In the weeks that followed, Lars Ulrich and his friend Patrick Scott dubbed literally hundreds of cassettes from this master tape, now titled
No Life ’Til Leather,
in tribute to both the opening line of the tape’s opening track and the title of Motörhead’s 1981 live album, and posted them to every fanzine writer, every tape trader, every record store owner and every gig promoter in their address books. In a matter of weeks, the tape was
everywhere
.

‘Kornarens had got a copy of the demo at the record store and he said “Hey, I wanna play you something, but I’m not going to tell you who it is,”’ recalls Brian Slagel. ‘So he played the tape and I thought it was really good. I thought it was some new English metal band, because he didn’t tell me who it was. I said, “This is pretty good, what is this?” and he said, “You don’t want to guess?” I said, “No, I have no idea.” He said, “This is Metallica.” I said, “Wow, this is Metallica? Wow, they’ve really gone so far!” Because it was
incredible
.’

In the weeks that followed, Lars Ulrich was inundated with requests for interviews from fanzines located all over America. Among these were Ron Quintana’s
Metal Mania
, Bob Muldowney’s
Kick Ass Monthly
, K. J. Doughton’s
Northwest Metal
and John Strednansky’s
Metal Rendezvous
. From his booth in a Chevron filling station at which he was now employed, the young Dane spoke passionately about his band’s desire to initiate a new
age for metal. When Quintana asked Patrick Scott to conduct an interview with Ulrich for
Metal Mania
, the two friends sat giggling in Ulrich’s Park Newport bedroom as they composed the notice, which concluded that Metallica had ‘the potential to become US metal gods’.

‘We were just laughing at the stuff we were talking about,’ says Scott now. ‘It just seemed so far-fetched at that point.’

But as Metallica’s fortunes were falling into place, the band’s members were falling out with one another. This discord began with an argument over a dog which descended into a fist fight the aftermath of which saw Hetfield tell Mustaine that he was sacked from the band.

‘At the time I was dealing drugs to survive,’ explains Mustaine, ‘and, whenever Metallica were playing concerts, people knew I was gone so they’d break into my apartment to steal my dope. So I figured I’d get a couple of pit bulls to guard the place. I took one of them to rehearsal one day and it put its paws on the bass player’s car. I guess James thought she was going to scratch it, so he pushed her off with his foot. We started arguing. And then I hit him.’

As Hetfield wiped blood and phlegm from his face, Ron McGovney tried to intervene to protect his friend. Mustaine deflected the bassist’s attack and flipped him over his hip, sending McGovney crashing down on to an entertainment centre in the corner of the room. As a stunned Ulrich looked on in disbelief, Hetfield screamed at Mustaine to get out of his friend’s house.

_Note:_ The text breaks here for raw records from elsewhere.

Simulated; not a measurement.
{"formula": "YZnInTe3", "space_group": "P2_1/m", "property": "spin–orbit splittings at the band edges", "method": {"name": "r²SCAN with spin–orbit coupling", "program": "dft", "known_error": "In our tests on 11 semiconductors with no atom heavier than tellurium, r²SCAN's split-off energies were typically 5% under the measured ones (in Carrier and Wei, arXiv:cond-mat/0403409), while its gaps are usually too narrow, and its spin splittings have had only one test against measurement (Sakano et al., arXiv:1205.3005)."}, "notes": ["The bands, and so the gap, were made self-consistent with spin–orbit coupling, with no atom moved.", "The crystal has an inversion, which with time reversal keeps every level twofold, so no band's spins are split.", "Coordinates of k are in the reciprocal axes of the conventional cell.", "The remaining notes are on the crystal's structure and ground state.", "Without spin–orbit coupling, a narrow gap in r²SCAN+rVV10 of a compound of Sb, Te, Hg or Tl can be too wide as well as too narrow."], "caution": "The crystal's structure or ground state is in some doubt; see the notes after the results.", "structure": {"cell": {"a": 9.376, "b": 4.321, "c": 9.929, "beta": 105.98}, "sites": [["Y", "2e", 0.1727, 0.25, 0.1444], ["Zn", "2e", 0.5843, 0.25, 0.6032], ["In", "2e", 0.7036, 0.25, 0.2189], ["Te", "2e", 0.0484, 0.25, 0.8252], ["Te", "2e", 0.2871, 0.25, 0.476], ["Te", "2e", 0.6003, 0.25, 0.8731]], "relaxed_in": "r²SCAN+rVV10", "starting_structure": "a calculated one from the Open Quantum Materials Database"}, "values": {"r²SCAN_gap_without_the_coupling_eV": 0.81, "r²SCAN_gap_with_the_coupling_eV": 0.74, "valence_top_at": "near k = (0.46, 0, −0.29)", "conduction_bottom_at": "zone-boundary point k = (0, 0, 0.5)", "valence_spin_splitting_meV": 0, "valence_spin_splitting_coefficient_α_eV_Å": 0, "conduction_spin_splitting_meV": 0, "conduction_spin_splitting_coefficient_α_eV_Å": 0}, "ground_state": {"method": "r²SCAN+rVV10", "program": "dft", "energy_above_hull_meV_per_atom": 59, "magnetic_order": "none"}, "notes_on_the_results": {"notes": ["Without the coupling, neither edge is a threefold level that lies clear of the other bands, so no split-off energy is given.", "The remaining notes are on the crystal's structure and ground state.", "The crystal's relaxation moved far from the starting structure."]}, "run_times": {"this_property": ["r²SCAN single point, 2 runs (12 atoms): 17 s (24 k-points) and 28 s (100 k-points) on 4 vCPUs (Intel Xeon).", "r²SCAN single point with band energies, 2 runs (12 atoms, 60 k-points): 7 s (bands at 39 k-points) and 10 s (bands at 118 k-points) on 16 vCPUs (AMD EPYC).", "r²SCAN single point with band energies (12 atoms, 60 k-points, bands at 10 k-points): 28 s on 4 vCPUs (Intel Xeon).", "r²SCAN+SOC single point with band energies (12 atoms, 40 k-points, with a search for the band edges over many further k-points): 17 s on 16 vCPUs (AMD EPYC).", "Together these used 14 vCPU-minutes."]}}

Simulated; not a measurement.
{"formula": "Ag4IBr2Cl", "space_group": "I-42m", "property": "refractive index and optical absorption", "method": {"name": "r²SCAN+rVV10 by independent particles, moved to HSE06's gap, without excitons, local fields, phonons or spin–orbit coupling", "program": "dft", "known_error": "In our tests on 54 crystals with direct gaps over 1.2 eV, it missed the refractive index measured below the gap by 3% on average, while Abbe numbers were about a quarter too high, and absorption near the edge was often only half the measured."}, "notes": ["The onsets share the error of HSE06's gap. In our tests on 80 compounds of Cu or Ag, HSE06 missed the measured gap by 0.35 eV on average, and was usually too narrow.", "The remaining notes are on the crystal's structure and ground state.", "r²SCAN+rVV10 puts Cu's and Ag's filled d levels too high, so such a compound's gap is typically 1 to 2 eV too narrow, and can close."], "caution": "Some of these results are doubtful; see the notes after them.", "values": {"refractive_index_at_long_wavelengths": 2.01, "electronic_permittivity": 4.02, "refractive_index_at_589_nm": 2.11, "refractive_index_at_589_nm_by_polarisation": {"across c": 2.1, "along c": 2.13}, "birefringence_at_long_wavelengths": 0.023, "birefringence_at_589_nm": 0.024, "abbe_number": null, "onset_of_direct_absorption_at_1_per_μm_eV": 2.48, "onset_above_band_gap_eV": 0.03, "onset_of_direct_absorption_at_10_per_μm_eV": 4.21, "direct_absorption_at_589_nm_per_μm": 0, "efficiency_of_an_ideal_solar_cell_0.5_μm_thick_by_direct_absorption_percent": 12.7}, "structure": {"cell": {"a": 6.099, "c": 12.828}, "sites": [["Ag", "8i", 0.2341, 0.2341, 0.3749], ["I", "2a", 0, 0, 0], ["Br", "4d", 0, 0.5, 0.25], ["Cl", "2b", 0, 0, 0.5]], "relaxed_in": "r²SCAN+rVV10", "starting_structure": "a calculated one from the Alexandria database"}, "ground_state": {"method": "r²SCAN+rVV10", "program": "dft", "energy_above_hull_meV_per_atom": 67, "magnetic_order": "none"}, "notes_on_the_results": {"notes": ["Every transition is moved up by 0.93 eV, which makes the least direct gap 2.45 eV, as in HSE06. That is also its band gap.", "The transition across r²SCAN+rVV10's least direct gap, at Γ, is allowed: its Kane energy 2|p|²/m is 2.40 eV, as a mean over polarisations (3.6 across c and 0.00 along c). That is summed over the 2 transitions within about 0.03 eV of the lowest. Another strong transition lies only 0.06 eV higher, and isn't counted.", "The polarisations' onsets lie close together: their spread, from where one reaches 1 per μm to where all do, is 0.05 eV.", "Up to 9 eV, the mean ε₂, smoothed by 0.1 eV, has a peak of 6.7 at 8.0 eV.", "The mean index rises by 0.1653 from 656 to 486 nm, for an Abbe number of 6.7, which doesn't count, since the crystal absorbs at or near those wavelengths.", "Sunlight (AM1.5G) offers 6.8 mA/cm² above the band gap of 2.45 eV, of which a film 500 nm thick on a mirror, with no reflection at its front, absorbs 6.4. With only the radiative loss of a perfect absorber with that gap, a film's efficiency would be 12.7%.", "Spin–orbit coupling, which is left out, narrows the least direct gap by 0.12 eV, and may move the onsets by as much."]}, "run_times": {"this_property": ["HSE06 single point with band energies (8 atoms, 75 k-points, bands at 2 k-points): 23 s on 16 vCPUs (AMD EPYC).", "r²SCAN+rVV10 single point with independent-particle optics (8 atoms, 75 k-points, 100 bands, k·p interpolation between the k-points): 24 s on 4 vCPUs (AMD EPYC).", "r²SCAN+rVV10 single point with independent-particle optics (8 atoms, 75 k-points, 1 k-point for the optics, 16 empty bands): 27 s on 4 vCPUs (AMD EPYC).", "Together these used 9.5 vCPU-minutes."]}}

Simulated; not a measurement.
{"formula": "HfVInC", "space_group": "P-6m2", "property": "electric field gradients and quadrupole couplings", "method": {"name": "r²SCAN", "program": "dft", "known_error": "In our tests on 74 crystals, none a known magnet or with a U, 83 quadrupole couplings lay typically 10% from the measured ones, but small ones can be far off, and in four salts with nearly degenerate d orbitals Fe's Mössbauer splittings were mostly 1.6 to 3 times too large."}, "notes": ["The gradients are for atoms at rest. Vzz is the tensor's principal value of largest size. A coupling is the size of eQVzz/h, for the isotope's tabulated quadrupole moment Q (Stone, IAEA, INDC(NDS)-0833, 2021). A site's number counts its element's sites in the structure's order.", "Spin–orbit coupling is left out, which can move the gradients at and beside Hf and In. In our tests it moved some heavy elements' by next to nothing, and Bi's in Bi₂Se₃ by over half.", "The gradients are those of the magnetic state, whose order, uneven filling of the orbitals or slight distortion can give a site a gradient or an asymmetry that the structure's symmetry forbids. Where it makes a site's atoms differ, the largest is given. An NQR line leaves out the hyperfine field of that order, which would split it.", "The remaining notes are on the crystal's structure and ground state.", "r²SCAN can give a metal moments that are too large, or that the real one lacks, and can choose the wrong order."], "caution": "Some of these results are doubtful; see the notes after them.", "values": {"sites": {"Hf": {"Vzz_1e21_V_per_m2": 14.9, "asymmetry": 0.0, "isotope": "177Hf", "quadrupole_coupling_size_MHz": 1217, "highest_NQR_line_MHz": 261}, "V": {"Vzz_1e21_V_per_m2": 0.2, "asymmetry": 0.0, "isotope": "51V", "quadrupole_coupling_size_MHz": 0.25, "highest_NQR_line_MHz": 0.054}, "In1": {"Vzz_1e21_V_per_m2": -23.6, "asymmetry": 0.0, "Vzz_axis": "along c", "isotope": "115In", "quadrupole_coupling_size_MHz": 440, "highest_NQR_line_MHz": 73.3}, "In2": {"Vzz_1e21_V_per_m2": -23.3, "asymmetry": 0.0, "Vzz_axis": "along c", "isotope": "115In", "quadrupole_coupling_size_MHz": 434, "highest_NQR_line_MHz": 72.4}, "C": {"Vzz_1e21_V_per_m2": 0.07, "asymmetry": 0.0}}}, "structure": {"cell": {"a": 3.183, "c": 14.156}, "sites": [["Hf", "2g", 0, 0, 0.3218], ["V", "2h", "1/3", "2/3", 0.162], ["In", "1a", 0, 0, 0], ["In", "1d", "1/3", "2/3", 0.5], ["C", "2i", "2/3", "1/3", 0.2325]], "relaxed_in": "r²SCAN", "starting_structure": "a calculated one from the Open Quantum Materials Database"}, "ground_state": {"method": "r²SCAN", "program": "dft", "energy_above_hull_meV_per_atom": 76, "magnetic_order": "antiferromagnetic"}, "notes_on_the_results": {"notes": ["By Löwdin's projections, In1's p orbital along the axis of Vzz holds 1.04 electrons, and the two across it 0.65 each on average; In2's p orbital along the axis of Vzz holds 1.04 electrons, and the two across it 0.64 each on average. These counts move charge from anions to cations, so they compare only between sites with like neighbours, and to about 0.03 electron. In our tests such counts followed large changes of a gradient, but not always those of about 10%.", "At Hf, V and C, a coarser mesh of k-points may change the gradient by up to a quarter, or by 0.04 × 10²¹ V/m² where it is small."]}, "run_times": {"this_property": ["r²SCAN single point with electric field gradients, 2 runs (16 atoms, spin-polarised): 67 s (512 k-points) and 2.6 min (1,200 k-points) on 16 vCPUs (Intel Xeon).", "r²SCAN single point (16 atoms, 512 k-points, spin-polarised): 71 s on 16 vCPUs (Intel Xeon).", "Together these used 79 vCPU-minutes."]}}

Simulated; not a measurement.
{"formula": "LaFeNi2", "space_group": "P6_3/mmc", "property": "Bader charges", "method": {"name": "r²SCAN, with Bader's analysis of the density", "program": "our DFT code", "known_error": "In our tests on over 100 crystals, our DFT code's and VASP's mean charges of an element differed by 0.01 e in the median, and by about 0.3 e at most, in perchlorates, where our DFT code's match a calculation with all the electrons."}, "notes": ["A Bader charge is not an oxidation state: in a salt it's usually smaller, and in an alloy it also counts how the atoms share the space.", "Our own script averages the atoms' charges, and gives any maximum of the density on a bond between two like atoms of a non-metal or metalloid to those atoms.", "Electrons between the atoms, as in an electride, count as an atom's unless the density has a maximum there.", "The remaining notes are on the crystal's structure and ground state.", "r²SCAN puts the magnetic metals Cr, Fe and Co too low in energy beside many of their compounds, so one that has been made can seem unstable, most of all where that element is among its competing phases.", "r²SCAN can give a metal moments that are too large, or that the real one lacks, and can choose the wrong order."], "values": {"mean_charges_e": {"La": 1.41, "Fe": -0.01, "Ni": -0.7}, "mean_basin_volumes_Å3": {"La": 23.0, "Fe": 16.1, "Ni": 16.2}}, "structure": {"cell": {"a": 4.11, "c": 9.78}, "sites": [["La", "2c", "1/3", "2/3", 0.25], ["Fe", "2a", 0, 0, 0], ["Ni", "4f", "1/3", "2/3", 0.5387]], "relaxed_in": "r²SCAN", "starting_structure": "a calculated one from the Alexandria database"}, "ground_state": {"method": "r²SCAN", "program": "our DFT code", "energy_above_hull_meV_per_atom": 43, "magnetic_order": "antiferromagnetic"}, "run_times": {"this_property": ["Our DFT code, r²SCAN single point with Bader charges (8 atoms, 720 k-points, spin-polarised): 18 s on 16 vCPUs (AMD EPYC)."]}}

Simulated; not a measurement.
{"formula": "Sr5Ca7", "space_group": "Pmm2", "property": "Bader charges", "method": {"name": "r²SCAN, with Bader's analysis of the density", "program": "our DFT code", "known_error": "In our tests on over 100 crystals, our DFT code's and VASP's mean charges of an element differed by 0.01 e in the median, and by about 0.3 e at most, in perchlorates, where our DFT code's match a calculation with all the electrons."}, "notes": ["Sites are numbered by element in the order of the structure's list, and are given only where an element's atoms differ by 0.05 e or more.", "A Bader charge is not an oxidation state: in a salt it's usually smaller, and in an alloy it also counts how the atoms share the space.", "Our own script averages the atoms' charges, and gives any maximum of the density on a bond between two like atoms of a non-metal or metalloid to those atoms.", "Electrons between the atoms, as in an electride, count as an atom's unless the density has a maximum there."], "caution": "The crystal's structure or ground state is in some doubt; see the notes after the results.", "structure": {"cell": {"a": 4.106, "b": 12.353, "c": 11.484}, "sites": [["Sr", "1a", 0, 0, 0], ["Sr", "2g", 0, 0.3385, 0.4795], ["Sr", "2h", 0.5, 0.1675, 0.7342], ["Ca", "1a", 0, 0, 0.4689], ["Ca", "1d", 0.5, 0.5, 0.2207], ["Ca", "1d", 0.5, 0.5, 0.75], ["Ca", "2g", 0, 0.3361, 0.9908], ["Ca", "2h", 0.5, 0.1715, 0.2359]], "relaxed_in": "r²SCAN", "starting_structure": "a calculated one from the Alexandria database"}, "values": {"mean_charges_e": {"Sr": 0.57, "Ca": -0.36}, "charges_of_unlike_sites_e": {"Sr1": 0.39, "Sr2": 0.68, "Sr3": 0.55, "Ca1": -0.33, "Ca2": -0.34, "Ca3": -0.42, "Ca4": -0.1, "Ca5": -0.6}, "mean_basin_volumes_Å3": {"Sr": 40.0, "Ca": 53.7}, "electrons_outside_the_atoms_per_formula_unit": 0.35}, "ground_state": {"method": "r²SCAN", "program": "our DFT code", "energy_above_hull_meV_per_atom": 30, "magnetic_order": "none", "kind_of_order_is_decided_in_this_method": false}, "notes_on_the_results": {"notes": ["The density has maxima away from the nuclei, whose 0.35 electrons per formula unit belong to no atom.", "The remaining notes are on the crystal's structure and ground state.", "A rougher run with a net moment of 2 μB held in the primitive cell lay 19.5 meV per atom lower, so a state with moments probably lies lower."]}, "run_times": {"this_property": ["Our DFT code, r²SCAN single point with Bader charges (12 atoms, 162 k-points): 18 s on 16 vCPUs (AMD EPYC)."]}}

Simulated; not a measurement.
{"formula": "MgRuCl6", "space_group": "P-31m", "property": "magnetic ground state among collinear orders", "method": {"name": "r²SCAN+rVV10", "program": "dft", "known_error": "On insulators without a U in our tests, it told rightly whether a magnet has a net moment or is an antiferromagnet in 124 of 135, missed measured ordered moments by 0.4 μB on average, and gave an order to 9 of 22 that really have none. Its competing phases and elements may have used any of our builds. Put on one zero, their energies agreed within 0.13 meV per atom in nine of ten, but about one magnetic run in fifty ended in another state."}, "notes": ["The moments are spins alone, and a site's is that within a sphere whose radius is about 0.4 of its atom's shortest bond. That holds only a third to three quarters of a 4d or 5d ion's spin.", "Without a U, the gap in r²SCAN+rVV10 of a compound with moments on an open d shell can be several times too narrow."], "caution": "Some of these results are doubtful; see the notes after them.", "structure": {"cell": {"a": 6.088, "c": 6.05}, "sites": [["Mg", "1a", 0, 0, 0], ["Ru", "1b", 0, 0, 0.5], ["Cl", "6k", 0.3083, 0, 0.2691]], "relaxed_in": "r²SCAN+rVV10", "starting_structure": "a calculated one from the Alexandria database"}, "values": {"magnetic_order": "antiferromagnetic", "kind_of_order_is_decided_in_this_method": true, "net_moment_μB_per_formula_unit": 0.0, "site_moments_μB": {"Ru": [1.32, -1.32], "Cl": [0.05, -0.05]}, "list_of_orders": [{"order": "the ground state's order (spins opposed in all of the Ru–Ru pairs at 6.05 Å and none at 6.09 Å)", "energy_meV_per_magnetic_atom": -1.8}, {"order": "spins opposed in all of the Ru–Ru pairs at 6.05 Å and 2/3 at 6.09 Å", "energy_meV_per_magnetic_atom": -1.7}, {"order": "spins opposed in none of the Ru–Ru pairs at 6.05 Å and 2/3 at 6.09 Å", "energy_meV_per_magnetic_atom": -0.1}, {"order": "parallel spins", "energy_meV_per_magnetic_atom": 0}]}, "ground_state": {"method": "r²SCAN+rVV10", "program": "dft", "energy_above_hull_meV_per_atom": 48}, "notes_on_the_results": {"notes": ["By their coarse meshes of k-points, the list's energies can be several meV off.", "The crystal's relaxation began in space group C2/m with 8 atoms in the primitive cell, and ended within 0.03 Å of the higher symmetry of space group P-31m.", "Spins are opposed in all of the Ru–Ru pairs at 6.05 Å and in none at 6.09 Å. The spins form alternating (001) layers, 6.1 Å apart. With its spins parallel, the net moment is 2.00 μB per formula unit, which counts the spin outside the spheres too.", "This is the lowest state found from nine collinear starts. The list's distances and energies, per Ru, are from rougher runs with fewer k-points, on the structure relaxed from parallel spins. With the two compared states relaxed and with the full k-points, this state lies 1.8 meV per Ru below parallel spins. The list leaves out the state without moments, which lies at +675.", "The ground state leaves out spin–orbit coupling, which is strong on Ru, and can change or remove the moments, and with them the order and any gap."]}}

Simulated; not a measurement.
{"formula": "BaMo2(PO4)3", "space_group": "R-3c", "property": "Bader charges", "method": {"name": "r²SCAN+U (U = 2.7 eV on Mo), with Bader's analysis of the density", "program": "our DFT code", "known_error": "In our tests on over 100 crystals, our DFT code's and VASP's mean charges of an element differed by 0.01 e in the median, and by about 0.3 e at most, in perchlorates, where our DFT code's match a calculation with all the electrons."}, "notes": ["A Bader charge is not an oxidation state: in a salt it's usually smaller, and in an alloy it also counts how the atoms share the space.", "Our own script averages the atoms' charges, and gives any maximum of the density on a bond between two like atoms of a non-metal or metalloid to those atoms.", "Electrons between the atoms, as in an electride, count as an atom's unless the density has a maximum there.", "The remaining notes are on the crystal's structure and ground state.", "r²SCAN+U can choose the wrong magnetic order, or give one to a crystal that really has none."], "caution": "The crystal's structure or ground state is in some doubt; see the notes after the results.", "structure": {"cell": {"a": 8.637, "c": 23.912}, "sites": [["Ba", "6b", 0, 0, 0], ["Mo", "12c", 0, 0, 0.1507], ["P", "18e", 0.2872, 0, 0.25], ["O", "36f", 0.0248, 0.1946, 0.9057], ["O", "36f", 0.0473, 0.2168, 0.1979]], "relaxed_in": "r²SCAN+U (U = 2.7 eV on Mo)", "starting_structure": "a measured one from the Crystallography Open Database"}, "values": {"mean_charges_e": {"Ba": 1.72, "Mo": 2.33, "P": 3.9, "O": -1.51}, "mean_basin_volumes_Å3": {"Ba": 26.7, "Mo": 11.6, "P": 2.8, "O": 16.2}}, "ground_state": {"method": "r²SCAN+U", "program": "our DFT code", "energy_above_hull_meV_per_atom": 22, "magnetic_order": "ferromagnetic", "kind_of_order_is_decided_in_this_method": false}, "notes_on_the_results": {"notes": ["The remaining notes are on the crystal's structure and ground state.", "Its volume ends 6% larger than in the measured structure from which it began, which is beyond the usual error.", "The magnetic order is undecided, since the lowest states are too close to rank with confidence.", "In its magnetic order, a distortion strains the crystal by up to 0.7% and shifts atoms by up to 0.08 Å, which is averaged out in the structure that is given.", "The ground state's Fermi level lies about 0.2 eV below a gap of about 2.9 eV, with 2 holes between them for every 36 atoms.", "The crystal comes out as a metal with its U, which suits insulators: a U favours moments, and an order of charges or orbitals that would open a gap can be missed."]}, "run_times": {"this_property": ["Our DFT code, r²SCAN+U single point with Bader charges (36 atoms, 6×6×6 k-mesh, spin-polarised): 1.8 min on 16 vCPUs (AMD EPYC)."]}}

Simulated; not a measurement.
{"formula": "Ni4AuS8", "space_group": "F-43m", "property": "magnetic ground state among collinear orders", "method": {"name": "r²SCAN", "program": "dft", "known_error": "On metals of V to Ni other than oxides and halides in our tests, it told rightly whether a magnet has a net moment or is an antiferromagnet in 82 of 96, made strong magnets' net moments 14% too large on average, and gave moments to 13 of 22 that have no magnetic order. Its competing phases and elements may have used any of our builds. Put on one zero, their energies agreed within 0.13 meV per atom in nine of ten, but about one magnetic run in fifty ended in another state."}, "notes": ["The values leave out spin–orbit coupling."], "values": {"magnetic_order": "none", "kind_of_order_is_decided_in_this_method": true, "net_moment_μB_per_formula_unit": 0.0}, "structure": {"cell": {"a": 9.638}, "sites": [["Ni", "16e", 0.378, 0.378, 0.378], ["Au", "4a", 0, 0, 0], ["S", "16e", 0.1419, 0.1419, 0.1419], ["S", "16e", 0.6119, 0.6119, 0.6119]], "relaxed_in": "r²SCAN", "starting_structure": "a calculated one from the Alexandria database"}, "ground_state": {"method": "r²SCAN", "program": "dft", "energy_above_hull_meV_per_atom": 106}, "notes_on_the_results": {"notes": ["Weak moments appear on a coarse mesh of k-points, but not on the finest."]}}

‘You’re out of the band!’ Hetfield roared. ‘Get the fuck out of here!’

‘Fuck you!’ Mustaine retorted. ‘I quit.’

The break-up lasted all of twenty-four hours. The following day, the guitarist sheepishly tendered his apologies to Hetfield and McGovney, and was reinstated in the group. But the events of that afternoon would not quickly be forgotten.

‘That,’ the guitarist reflected some twenty years on, ‘was definitely the beginning of the end for me.’

At the start of October 1982 James Hetfield was moved to write Metallica’s first love song. The words he penned in his notebook, however, were not inspired by a girlfriend, but rather by a city situated almost 400 miles north of his home town. An unabashed love letter to San Francisco and its fanatical heavy metal community, the members of which gathered nightly ‘to maim and kill’, ‘Whiplash’ contained the singer’s most direct and affecting lyrics to date.